In February 2009, control of all development parcels on the Greenway passed to the Greenway Conservancy, and the Conservancy’s first action was to request that Mass Hort cease all improvements to the five-acre garden and remove anything that identified the project as having been created or maintained by Mass Hort.  Mass Hort had no choice but to comply.
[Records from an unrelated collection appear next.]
Calculated properties

1. tetragonal As<sub>2</sub>NiRh<sub>3</sub> (P-4m2, no. 115): GGA-PBE density 10.07 g/cm³, energy above competing phases 58 meV/atom, cohesive energy 5.01 eV/atom, states at Fermi level 0.50 per eV per atom
2. tetragonal O<sub>6</sub>Pu<sub>2</sub>V (P4/nmm, no. 129): r2SCAN meta-GGA density 9.00 g/cm³, cohesive energy 6.30 eV/atom
3. orthorhombic LaN<sub>3</sub>Ta (Pmmm, no. 47): r2SCAN meta-GGA magnetic moment 0.00 μB per atom
4. HeCuF3 (R-3c): r2SCAN meta-GGA density 3.97 g/cm³, energy above competing phases 54 meV/atom, cohesive energy 2.58 eV/atom
5. Li2WO4 (Fd-3m): HSE06 hybrid DFT calculated least direct gap 6.39 eV
6. cubic ordered CsSr<sub>0.5</sub>Ca<sub>0.5</sub>H<sub>3</sub> (Fm-3m, no. 225): r2SCAN meta-GGA volume 21.1 Å³ per atom
7. cubic F<sub>6</sub>Mg<sub>2</sub>Pb (Fm-3m, no. 225): HSE06 hybrid DFT magnetic moment 0.00 μB per atom
8. trigonal C<sub>2</sub>Ca (P3<sub>1</sub>21, no. 152): r2SCAN meta-GGA formation energy -0.14 eV per atom; vs lab value: C2Ca (C11, I4/mmm): formation enthalpy -59.8 kJ/mol (298 K)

S_N in trigonal Al₂Ta₄CN (P3̄m1, #164) (1/4 substitution) was studied in hybrid DFT (HSE06), where its density of states within about 0.4 eV of the Fermi level equals 0.300 states/eV per atom.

B19 TiPd (Pmma, No. 51) | LDA | calculated energy band gap: 0.0 eV
wurtzite BP (P6₃mc, No. 186), under uniaxial strain of -3.6% in the [0001] direction | PBEsol (remark: without LO-TO splitting) | highest optical phonon frequency at Γ: 849 1/cm [measured: unstrained BP (zinc blende, F-43m): highest zone-centre phonon 794 cm⁻¹ (300 K, Raman scattering)]
Mg₃Hf₂TiIr₃Ga₃ (Imm2, No. 44), +2.4% equibiaxial strain in (001) | PBEsol (remark: without LO-TO splitting) | highest optical phonon frequency at Γ: 352 1/cm
Zr₂Co (I4/mcm, No. 140) | HSE06 | cell volume per atom: 18 Å3/atom [measured: volume 18.62 Å³/atom (diffraction)]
Calculated properties

- intermetallic LiMgPtIn (space group F-43m): r2SCAN+rVV10 volume per atom 16.6 Å³/atom
- Cs20K6Si6O25 (space group R3): DFT-r2SCAN volume per atom 24.8 Å³/atom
{"formula": "monoclinic Ba3V4O13", "sg": "C2/c, No. 15", "case": "Br substitutional on O (Br(O)) (site 1 of 7), 1 in 26", "xc": "PBEsol", "energy of substitution [eV]": 3.97}
{"formula": "Zr3AlN", "case": "film, in (110) orientation,, about 10 Å thick, with Ga for the outermost Al", "xc": "PBEsol", "mean density of states in a window of roughly ±0.2 eV centred on EF [states/eV per atom]": 0.880}
{"formula": "hexagonal MgPd3Au3(10-11) surface", "sg": "P6_3/m, No. 176", "case": "7.6 Å film", "xc": "WC", "mean density of states in a window of roughly ±0.2 eV centred on EF [states/eV per atom]": 0.340}
{"formula": "trigonal RuRh2Ga3", "sg": "P-3m1, No. 164", "case": "neutral Ga monovacancy (V(Ga)) (next to 7 Rh and 1 Ru), 36-atom cell, from the pure elements", "xc": "HSE06", "remark": "doubtful: it includes the strain energy of another functional's geometry", "formation energy [eV]": 2.78}
{"formula": "monoclinic WHfS4", "sg": "C2/m, No. 12", "xc": "LDA", "mean density of states in a window of roughly ±0.4 eV centred on EF [states/eV per atom]": 0.496}
{"formula": "orthorhombic NbW2Mo4", "sg": "Fmmm, No. 69", "xc": "PBEsol", "remark": "without LO-TO splitting", "highest Γ-point phonon frequency [cm-1]": 257}
{"formula": "Sc3Pt2Sn3", "sg": "P-62m", "case": "(10-10) surface, 6.4 Å film", "xc": "PET-OMat-S (machine-learned potential)", "surface energy [J m-2]": 1.28}
{"formula": "Heusler MnFe2Al", "xc": "PBEsol", "remark": "not the ground state", "mean density of states in a window of roughly ±0.4 eV centred on EF [states/eV per atom]": 0.900, "degree of spin polarisation around EF [%]": 70.80, "max. atomic spin moment ms [μ_B]": 2.175}
{"formula": "monoclinic Nb4Au(001) surface", "sg": "C2/m, No. 12", "case": "16.2 Å film", "xc": "PBEsol", "surface energy [J m-2]": 2.40}
{"formula": "monoclinic Hg3STe2", "sg": "C2, No. 5", "case": "Sb substitutional on Te (Sb(Te)), 1 in 8", "xc": "PBEsol", "energy of substitution [eV]": 0.73}
{"formula": "monoclinic Cd2ZnS2Te(010) surface", "sg": "Cm, No. 8", "case": "8.3 Å film", "xc": "PBEsol", "conduction band minimum below the vacuum level [eV]": 3.95}
{"formula": "ZnCd4S4Se", "sg": "P1", "xc": "WC", "remark": "doubtful: it includes the strain energy of another functional's geometry", "E_form [eV atom⁻¹]": -0.64}
{"formula": "orthorhombic Y2IrNi3Ga4", "sg": "C222, No. 21", "xc": "HSE06", "mean density of states in a window of roughly ±0.4 eV centred on EF [states/eV per atom]": 0.462}
{"formula": "triclinic CuV2O6(110) surface", "sg": "P-1, No. 2", "case": "12.8 Å film", "xc": "HSE06", "conduction band minimum below the vacuum level [eV]": 6.06}
{"formula": "MoRu4Ni3", "sg": "Pmm2", "xc": "HSE06", "bulk modulus K [GPa]": 287}
{"formula": "monoclinic Hf2RuSi2", "sg": "C2/m, No. 12", "xc": "vdW-DF3-opt2", "mean density of states in a window of roughly ±0.4 eV centred on EF [states/eV per atom]": 0.493}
DFT results

HfTiSe2TeS (P3m1), 1 + 1 superlattice by r2SCAN+D3(BJ) -> volume 24.2 Å³ per atom
L12 Fe3Pt (Pm-3m) by PET-OMat-S (machine-learned potential) -> volume 13.1 Å³ per atom [expt.: volume 14.49 Å³/atom (diffraction)]
HfSe₂, two-dimensional crystal, 2L, parallel, top-layer Se over bottom-layer Hf by PBE+D3(BJ) -> lattice constant a 3.728 Å, mean distance to the nearest neighbour 2.673 Å, height between the outermost atoms 9.448 Å, spacing of the two layers' centres 6.276 Å
Al₃Ga₃Sb₂As₄ (#6), (1+1) SL by DFT-PBE -> density 4.469 g/cm³, mean distance to the nearest neighbour 2.516 Å, lattice constant a 7.230 Å, lattice constant b 4.179 Å, lattice constant c 10.25 Å, β of the conventional cell 90.09 °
| formula | space group | functional | calculated band gap [eV] |
|---|---|---|---|
| ferruccite (NaBF₄) | - | HSE06@PBE | 10.35 |
| Ni₂InBi | P4mm, No. 99 | HSE06 hybrid DFT | 0.00 |
| ordered CdSe₀.₂₅Te₀.₇₅ | P3m1, No. 156 | HSE06 hybrid DFT | 1.20 |
| InAl₃As₂P₂ | P3m1, No. 156 | rMS-RPBEl | 1.82 |
| IrTeBr | P3m1, No. 156 | vdW-DF2 | 1.03 |
| Cs3GeSb3 | Cm | r2SCAN meta-GGA | 0.20 |
| Ga2PN | Amm2 | HSE06 hybrid DFT | 0.83 |
| PbNi₂F₆ | P-31m, No. 162 | HSE06 hybrid DFT | 5.42 |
| Crystal | Space group | System | experiment | Theory | Volume per atom [Å³/atom] |
|---|---|---|---|---|---|
| TaC | No. 194 | initial structure: wurtzite | TaC (Fm-3m): volume = 11.04 Å³/atom (diffraction) | MACE-MPA-0 (machine-learned potential) | 13.1 |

crystal, space group, system, theory, result
ZrPt2, #71, -, HSE06, calculated E_gap 0.00 eV
YSeF, #12, -, r2SCAN+D3(BJ), hole effective mass (harmonic mean over directions) 0.836 mₑ; modulus of rigidity (Hill average) 23.22 GPa; E_Hill 62.56 GPa; Poisson's ratio νH in the Hill approximation 0.347
C6H3I2NSe3, #2, "+3% [010] uniaxial strain, lateral dimensions fixed", rVV10, calculated E_gap 0.28 eV
CdSnF6, #148, -, optB86b-vdW, calculated E_gap 4.03 eV
Hf7Ga2O6, #12, -, PET-OMat-S (machine-learned potential), compression modulus 162 GPa
ordered Y2S0.5Se2.5, #12, lattice parameters set to Sc4SSe5 values, EV93, calculated E_gap 0.00 eV
MnFe3PdNi3, Imm2, -, MACE-MPA-0 (machine-learned potential), "modulus of rigidity (Hill average) 73.17 GPa; E_Hill 189.4 GPa; Poisson's ratio νH in the Hill approximation 0.294; speed of sound (longitudinal, polycrystalline) 5.410 km/s; transverse acoustic velocity vT in polycrystalline form 2.920 km/s; elastic Debye temperature θD 421.4 K"
Hf5FeAg4, #123, -, PBEsol, ΔEf -0.05 eV atom⁻¹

trigonal HfZnN<sub>2</sub> [P3m1, #156]
functional: HSE
theoretical lowest direct bandgap: 3.73 eV
theoretical band gap including spin-orbit coupling: 3.30 eV

cubic spinel In<sub>2</sub>ZnO<sub>4</sub>
functional: HSE
theoretical lowest direct bandgap: 2.99 eV
theoretical band gap including spin-orbit coupling: 2.97 eV
D<sub>calc</sub>: 6.71 g/cm³
energy above the lowest-energy combination of other phases: 29 meV/atom

hexagonal Ge<sub>3</sub>Sb<sub>2</sub>O<sub>9</sub> [P6<sub>3</sub>/m, #176]
functional: HSE
theoretical lowest direct bandgap: 4.93 eV
theoretical band gap including spin-orbit coupling: 4.64 eV
D<sub>calc</sub>: 4.55 g/cm³
energy above the lowest-energy combination of other phases: 0 meV/atom

SnSb2Te3 [P3m1]
functional: HSE
theoretical lowest direct bandgap: 0.08 eV
theoretical band gap including spin-orbit coupling: 0.08 eV

tetragonal ordered Mg<sub>0.2</sub>Zn<sub>0.8</sub>S [I-4, #82]
functional: HSE
theoretical lowest direct bandgap: 3.65 eV

SrGe2 [Pnma]
functional: HSE
theoretical lowest direct bandgap: 1.04 eV
theoretical band gap including spin-orbit coupling: 0.80 eV

scheelite-type CeGeO<sub>4</sub>
functional: HSE
theoretical lowest direct bandgap: 3.43 eV
D<sub>calc</sub>: 6.45 g/cm³
energy above the lowest-energy combination of other phases: 19 meV/atom

orthorhombic Pt<sub>3</sub>ZnO<sub>6</sub> [Cmmm, #65]
functional: HSE
theoretical lowest direct bandgap: 1.27 eV
theoretical band gap including spin-orbit coupling: 1.11 eV

Mg2Cd2Te3Se [P-4m2]
functional: HSE
theoretical lowest direct bandgap: 2.09 eV
theoretical band gap including spin-orbit coupling: 1.81 eV

monoclinic Bi<sub>7</sub>O<sub>5</sub>F<sub>11</sub> [C2, #5]
functional: HSE
theoretical lowest direct bandgap: 5.31 eV
measured: band gap 4.05 eV (UV-vis diffuse reflectance)

diamond-cubic Ge [Fd-3m]
functional: HSE
theoretical lowest direct bandgap: 0.87 eV
theoretical band gap including spin-orbit coupling: 0.70 eV

chalcopyrite MgSnAs2 [I-42d]
functional: HSE
theoretical lowest direct bandgap: 1.25 eV
theoretical band gap including spin-orbit coupling: 1.16 eV

InGa3O6 [Cm]
functional: HSE
theoretical lowest direct bandgap: 3.62 eV
theoretical band gap including spin-orbit coupling: 3.36 eV
D<sub>calc</sub>: 5.93 g/cm³
energy above the lowest-energy combination of other phases: 94 meV/atom
measured: In0.5Ga1.5O3 (alloy, monoclinic beta-Ga2O3 type (dominant), C2/m): band gap 4.55 eV (film)

defect chalcopyrite Al<sub>2</sub>HgTe<sub>4</sub>
functional: HSE
theoretical lowest direct bandgap: 1.96 eV
theoretical band gap including spin-orbit coupling: 1.66 eV

CsBiCdTe3 [Cmcm]
functional: HSE
theoretical lowest direct bandgap: 1.50 eV
theoretical band gap including spin-orbit coupling: 0.71 eV

cubic ordered Mg<sub>0.25</sub>Zn<sub>0.75</sub>Te [P-43m, #215]
functional: HSE
theoretical lowest direct bandgap: 2.31 eV
theoretical band gap including spin-orbit coupling: 2.00 eV
measured: Mg0.25Zn0.75Te (alloy, F-43m): band gap 2.4 eV (UV-vis-NIR transmittance)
DFT results

compound	symmetry	case	method	remark	result	experiment
ZnSiN2	R-3m	+1.5% uniaxial strain along [0001], other dimensions held	DD-r2SCANH	-	calculated lowest direct bandgap 4.535 eV	-
MnAl5	P-62m	+0.5% biaxial strain in the (0001) plane	LDA	-	wavenumber of the lowest-lying optical phonon at the Brillouin zone centre (negative if imaginary) 170.7 cm⁻¹	-
Mg-Sc-Zr compound Mg2Sc2Zr	I4/mmm	-	SevenNet-l3i5 (machine-learned potential)	doubtful: it relaxed to a cell whose proportions differ from the given one's by over 8%	incompressibility 46 GPa	-
La-Pd-In compound LaPd2In	R-3m	-	HISS	-	stiffness matrix element C13 52.99 GPa; stiffness matrix element C33 100.4 GPa; stiffness matrix element C44 27.82 GPa; Poisson's ratio (Voigt–Reuss–Hill average) 0.324; longitudinal wave velocity of the polycrystalline aggregate 3.779 km s⁻¹; S-wave velocity of the polycrystalline material 1.930 km s⁻¹	-
Al2Se2Te	I41md	-3% [100] uniaxial strain	PBE0	-	calculated lowest direct bandgap 3.964 eV	-
ordered Ba0.5Sr0.5ScTe3	Cm	-	PBEsol	doubtful	relative permittivity ε_r (electronic contribution, averaged over directions) 10.27; directionally averaged long-wavelength refractive index 3.205	-
epsilon-Hf3N2	-	at 4.5 GPa	PBEsol	-	mean atomic volume 13 A^3/atom	-
cubic dimagnesium silicide	-	sheared by +4.5% between the [001] and [110] axes	HSE12	-	calculated lowest direct bandgap 2.471 eV	unstrained Mg2Si (antifluorite, Fm-3m): smallest direct gap 2.27 eV (E0 transition at k = 0, tentative assignment, electroreflectance)
lithium potassium bismuth fluoride (LiK2BiF6)	R-3	-	r2SCAN	-	E_f -2.8 eV/atom	-
ordered Ga0.5Al0.5N	P-4m2	-0.8% (001) biaxial strain	HLE16	-	calculated lowest direct bandgap 3.526 eV	-
barium copper phosphide (BaCuP)	P63/mmc	-	HSE06	doubtful	calculated lowest direct bandgap 0.937 eV	-
chalcopyrite silver indium ditelluride	-	at 2 GPa	HSE06	-	change in cell volume -4.381 %	-
Pd3InCu2	P-3m1	-	PBEsol	without LO-TO splitting	ω_max(Γ) 247 cm⁻¹	-
Mg3Y3AgSi2	P-62m	-	PET-OMat-S (machine-learned potential)	-	mean atomic volume 22 A^3/atom	-
Fr3HCl2	P-3m1	-	PBEsol	-	mean atomic volume 40 A^3/atom	-
strontium lanthanum copper phosphide (SrLaCu2P2)	P-3m1	using the SrLaPt2P2 cell parameters	HSE06	-	electronic DOS in a window of about ±0.2 eV centered on the Fermi energy 0.314 states/eV per atom	-
zirconium aluminum carbide (Zr6AlC)	R-3	-	PBEsol	-	wavenumber of the lowest-lying optical phonon at the Brillouin zone centre (negative if imaginary) 79.81 cm⁻¹	-
yttrium nickel silicide (YNiSi)	P4/nmm	-	PET-OMat-S (machine-learned potential)	-	mean atomic volume 18 A^3/atom	-
GaSb2BP4	Pm	-	r2SCAN	-	mean atomic volume 22 A^3/atom	-
Rb2LiGaF6	Fm-3m	-	r2SCAN	-	mean atomic volume 14 A^3/atom	Rb2LiGaF6 (R-3m): volume 14.17 Å³/atom (diffraction)
HgBe2SSe2	Cmc21	-	PBE0	-	calculated lowest direct bandgap 3.534 eV; Hill-averaged shear modulus G_H 40.58 GPa; Hill Young's modulus E_H 102.8 GPa; Poisson's ratio (Voigt–Reuss–Hill average) 0.267; longitudinal wave velocity of the polycrystalline aggregate 4.669 km s⁻¹; S-wave velocity of the polycrystalline material 2.633 km s⁻¹	-
strontium copper indium silicide (Sr2Cu2InSi)	P4mm	using the Sr2Ir2InSi cell parameters	r2SCAN	-	out-of-plane (c-axis) ρλ product 57.59 10⁻¹⁶ Ω m²	-
PbSnSeTe	Pmm2	-	PBEsol	-	mean atomic volume 31 A^3/atom	-
vanadium mercury bromide (VHgBr4)	C2/m	-	HSE06+D3(BJ)	not the ground state	incompressibility 26 GPa	-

First-principles data

compound & symmetry & functional & remark & alloy formation enthalpy from the C2/m parent compounds SrCa$_{5}$O$_{6}$ and SrMg$_{5}$O$_{6}$ [meV per atom] \\
\hline
SrCa4MgO6 & C2/m & vdW-DF-cx & doubtful: it includes the strain energy of another functional's geometry & 27.39 \\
Calculated properties

ordered Ga0.2Al0.8Sb (No. 160) was studied in PBE (remark: without LO-TO splitting), where its top zone-centre optical mode equals 317 cm⁻¹.
Within HSE03, Si2GeO6 (C222) is found to have a theoretical band gap of 6.41 eV.
Within PBEsol, barium zirconium oxide (No. 194) is found to have a unit-cell parameter a of 5.973 angstrom and a c lattice constant of 14.74 angstrom.
Within PBEsol, a neutral O vacancy (VO) (site 1 of 3) in ordered Sn0.75Ge0.25O2 (No. 12) (supercell of 36 atoms) is found to have a mean radial displacement of the defect's first coordination shell (positive outward) of 0.020 angstrom and a greatest distance moved by any host atom of 0.395 angstrom.
The (11-20) surface of CuPt-ordered InGaSb2 (R3m) (4.5 Å film) was studied in r2SCAN, where its surface energy σ equals 0.38 J/m².
A (100) slab of LaSbTe (No. 129) (6.5-Å-thick slab) was studied in PBEsol (remark: doubtful), where its D(E) averaged from about 0.2 eV below to about 0.2 eV above EF equals 0.771 states/eV per atom.
Within PBEsol, a substitutional Al impurity at the Si site (AlSi) in TiGeSi (No. 22) (1 out of 12) is found to have a D(E) averaged from about 0.4 eV below to about 0.4 eV above EF of 0.390 states/eV per atom.
Within r2SCAN, ordered Hf1.5Zr0.5Ga (No. 42) is found to have a D(E) averaged from about 0.4 eV below to about 0.4 eV above EF of 0.860 states/eV per atom and an energy relative to the composition-weighted average of Zr2Ga and Hf2Ga in their I4/mcm forms of 3.102 meV/atom.
Within PBEsol, the (10-10) surface of wurtzite AlAs (P63mc) (10.4 Å film) is found to have an average nearest-neighbor distance of 2.423 angstrom, a height difference between the highest and lowest nuclei in the film of 8.620 angstrom and a separation of the closest pair of atoms of 2.361 angstrom.
A (100) slab of cobalt nickel silicide CoNiSi4 (No. 59) (5.6-Å-thick slab) was studied in MACE-MPA-0 (machine-learned potential), where its surface energy σ equals 1.42 J/m².
Within PBEsol, a two-dimensional crystal of boron nitride (No. 187) (4-layer stack) (remark: doubtful) is found to have a conduction band minimum below the vacuum level of 1.78 eV. As measured, BN (cubic, F-43m) has an electron affinity of -0.3 eV.
Within PBEsol, a (101) slab of L10 PtPd (No. 123) (6.7-Å-thick slab) is found to have an average nearest-neighbor distance of 2.714 angstrom, a height difference between the highest and lowest nuclei in the film of 4.614 angstrom and a separation of the closest pair of atoms of 2.682 angstrom.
Simulation summary

Mg1 O2 Zn1 (P3m1, trigonal), ε_biax = -1% in the (0001) plane / PET-OMat-S (machine-learned potential) / energy relative to the unstrained cell: 1.586 meV/atom / mean in-plane stress, positive in tension: -2.055 GPa
Si3 Sn1 (P-3m1, trigonal), ε_biax = -1.5% in the (10-10) plane / GFN1-xTB (tight binding) / energy relative to the unstrained cell: 4.725 meV/atom / mean in-plane stress, positive in tension: -2.156 GPa
ZrCo6Ge6 (P6/mmm), +1% biaxial strain in the (0001) plane / PET-MAD-S 1.6 (machine-learned potential) / energy relative to the unstrained cell: 2.615 meV/atom / mean in-plane stress, positive in tension: 3.176 GPa
Mo1 Te4 W1 (P-6m2, hexagonal), ε_biax = +1.5% in the (0001) plane / rev-vdW-DF2 / energy relative to the unstrained cell: 4.977 meV/atom / mean in-plane stress, positive in tension: 2.151 GPa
α-alumina (R-3c), Co atom occupying an Al lattice site, neutral; r2SCAN; off-centre shift of cobalt relative to the lattice site: 0.08 Å
zinc-blende gallium phosphide (F-43m), Co atom occupying a Ga lattice site, charge -1, 3 unpaired electrons; r2SCAN; off-centre shift of cobalt relative to the lattice site: 0.00 Å
zinc-blende BP (F-43m), Co on B's site, charge +1, 1 unpaired electron; r2SCAN (remark: rough, as its spin state depends on the k-points); off-centre shift of cobalt relative to the lattice site: 0.06 Å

With GGA-PBEsol, we obtain for CuBiO4 (space group I-4) (remark: doubtful: two programs disagree under PBEsol) a formation energy of -0.47 eV per atom.

Calculations on Pb6Se3S2 (space group C2/m) with GGA-PBEsol yield a formation energy of -0.40 eV per atom.

Calculations on Ga₅N₄Sb (space group Imm2) with GGA-PBEsol yield a formation energy of -0.26 eV per atom.

Calculations on Li₂Be₂PAs (space group P4mm) with WC yield a formation energy of -0.55 eV per atom.

With GGA-PBEsol, we obtain for Hf3TiMo2Pt2 (space group I4mm) a formation energy of -0.61 eV per atom.

Calculations on TlHCl (space group I4/mmm) with DFT-LDA yield a formation energy of -0.73 eV per atom.

Calculations on Cu₃Sn₄ (space group C2/m) with SG4 yield a formation energy of -0.09 eV per atom.

Calculations on TiVTa₂C₄ (space group P2/m) with GGA-PBEsol yield a formation energy of -0.71 eV per atom.

Calculations on Rb₂CdGeS₄ (space group I4̄) with DFT-LDA yield a formation energy of -0.94 eV per atom.

Calculations on Tl₃GaP₄ (space group Pm) with r²SCAN yield a formation energy of 0.02 eV per atom.

Calculations on Sc₃Co (space group P6₃/mmc) with r²SCAN yield a formation energy of 0.06 eV per atom.

With r2SCAN-L, we obtain for CaTiPt₂Al (space group I4̄m2) a formation energy of -0.95 eV per atom.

Here are two blocks of the Greenway
as it is today - grass and concrete.
To judge by what has transpired on the Greenway since that date, it is evident that horticulture has always been down near the bottom of the Greenway Conservancy’s list of priorities.  The emphasis has been on hardscape – straight-as-an-arrow concrete walks, fountains, and walls.  There’s a carousel and a visitor’s center.  Where there are narrow strips of gardens, they lack imagination – think boxwood hedges with interior plantings of daylilies and echinacea.  The Mass Hort garden (now ‘the Fort Point Channel Parcels’) are poorly maintained and have been ‘improved’ by the addition of sculptures.

This is what the Conservancy has
planted... sculptures.
What the Greenway Conservancy does exceptionally well is spend money on administration. It has a budget of $4.7 million of which – as critics point out – less than $50,000 is spent on plants.  Five Greenway Conservancy officials have salaries in excess of $100,000 annually.  The Conservancy also lobbies hard for more state money (they say their budget should be more like $10 million a year).  The Conservancy also dreams of grandiose plans for various sites along the Greenway.  The plans, though, are never horticultural.  Rather, they’re for pavilions by world-class architects.

The daffodils we planted on Saturday were supplied by the Friends of the Greenway – not by the Greenway Conservancy - and the project was organized by the Friends group.  However, our work was overseen by Conservancy staff, who haphazardly threw out hundreds of bulbs into spaces that could accommodate a few dozen.  Fortunately, most of the volunteers working that day were Master Gardeners who know better.

Something has to change. 
While we were planting, Betty pointed out to one staff member that delicate, slow-growing arborvitae were being engulfed by much faster-growing yews.  The staffer – ostensibly part the Conservancy’s horticultural department – just shrugged and said that the parcel’s designer wanted contrasting texture in the hedge and that it was not for him to change things.

But something needs to change, and soon.  Four years ago, Boston received a precious gift of open space.  That space is being allowed to decay into blandness because, to the organization that oversees it, the ‘Green’ in the Greenway is money, not horticulture.